KUALA LUMPUR, July 26 (Xinhua) -- Malaysian Prime Minister Najib Razak would start a visit to the Netherlands on Wednesday and would meet his counterpart Mark Rutte there for talks on MH17, according to a statement released by the Prime Minister's Office on Saturday.
It said that the two leaders would discuss the MH17 incident, especially whether Malaysian pathologists could help expedite the process of identifying the human remains.
"The prime ministers will also discuss securing full access to the crash site. Full access to the crash site and the ability to collect evidence is required so that the international team can complete a comprehensive investigation to determine the cause of the crash, and who was responsible," the statement said.

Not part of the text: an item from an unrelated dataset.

Compound, Symmetry, System, Theory, Remark, Result
HfO2, Pca21, "interstitial H, charge 0, spin 1/2, about C1 symmetry, nucleus: O with 1 H at 1.05 Å and 3 Hf at 2.12 to 2.32 Å, 1.05 Å from the atom with the most spin", r2SCAN on HSE06 geometries, this charge is never the stable one; the electron may be partly the host's own; in a test radical the isotropic part was over 25% off the all-electron value, ¹⁷O Fermi contact term -116 MHz; ¹⁷O dipolar hyperfine coupling T (A∥ = a_iso + 2T) -16.9 MHz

It quoted Najib as saying on Saturday that his priority now was to ensure the international investigators were given full and secure access to the site, which would require the cooperation of both those in control of the crash site and the Ukrainian armed forces.
It said that since Malaysia made an agreement with those in control of the crash site, a team of three Malaysian investigators had visited the crash site on three separate occasions -- on July 22, 23, and 24, each of which lasted about three hours.
"The investigators managed to observe some of the crash site, and take notes and photographs. However, given its large size, they have been unable to visit the entire crash site," it said.
It said the Malaysian team believed that at least 30 investigators would be required to cover the entire site in addition to themselves, the three Dutch investigators and one International Civil Aviation Organization member that has been present. However, "events on the ground -- including ongoing fighting between Ukrainian and separatist forces -- prevent such a large contingent of investigators being deployed," it added.
The statement said that a preliminary report of the findings were currently being compiled by the Malaysian investigators. " Once the report is finalized, they plan to return to the crash site, if possible with a larger contingent of investigators and in more secure circumstances," it said.